NOT MUCH OF AN ENEMY:

Virtually Unstoppable (Eric Schnurer Dec. 23, 2015,US News)

The Islamic State  efforts to expand the territorial battlefield are signs not of its growing strength but rather that, currently, it is literally losing ground: Iraqi government forces are slowly whittling away the group's control of territory around Ramadi. As an analysis in The Atlantic concluded earlier this fall, the Islamic State group's "territory" really amounts only to "a tattered patchwork of infrastructure and cities," and both public and (less-disputed) private estimates show the group losing territory overall. Perhaps the most favorable assessment of its territorial status frames the would-be state as sacrificing ground in three major strongholds "that were hard for it to maintain" in return for "holdings in central Syria that will be much easier." No one seriously believes that such a "state" can survive military confrontation with global powers from Washington to Moscow and regional foes from Istanbul to Tehran. The Islamic State group's moves into Libya and, now, Afghanistan, thus can best be seen not as an enlargement of the Islamic State's geographical control but as a continuing territorial retreat to the failed states providing the only environments where it can survive.

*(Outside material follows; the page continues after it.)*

DFT results

clean Mo(110) surface, surface Mo atom (bonded to 10 Mo, and to Si and Cl of the adsorbate; 0.1 Å above the adsorbate-free surface's top heavy atom) beside reacted SiH2Cl2 (split into SiH2 (on Mo) and 2 × Cl (on Mo)), coverage 0.89 per nm² by PBEsol ΔSCF on r2SCAN+rVV10 geometries (remark: its lab check passed, but had no case like this; other products may be lower) -> binding energy of the Mo 3d5/2 photoemission line (zero at the Fermi level, calibrated using one measured line) 227.68 eV, binding energy offset of the molybdenum 3d5/2 photoemission peak from the substrate's own peak -0.21 eV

Islamic State's caliphate shrinks by 14% in 2015 (Columb Strack, 12/21/15, IHS Jane's Intelligence Review)

The Islamic State's 'caliphate' shrunk by 12,800 km2 to 78,000 km2 between 1 January and 14 December 2015, a net loss of 14%, according to the latest estimates by the IHS Conflict Monitor team.

Losses in 2015 include large swathes of Syria's northern border with Turkey, including the Tal Abyad border crossing, which was the group's main access point to the Turkish border from their de-facto capital Raqqa. 

Other substantial losses in Iraq include the city of Tikrit, the fiercely contested Beiji refinery complex, and a stretch of the main highway between Raqqa and Mosul, complicating the transfer of goods and fighters between the two cities. [...]

Syria's Kurds are by far the biggest winners in 2015, expanding territory under their control by 186% to 15,800 km2. They have established control over nearly all of Syria's traditionally Kurdish areas, and are the largest component of the Syrian Democratic Forces (SDF), which are being nurtured to form a key part of the US ground campaign against the Islamic State in 2016.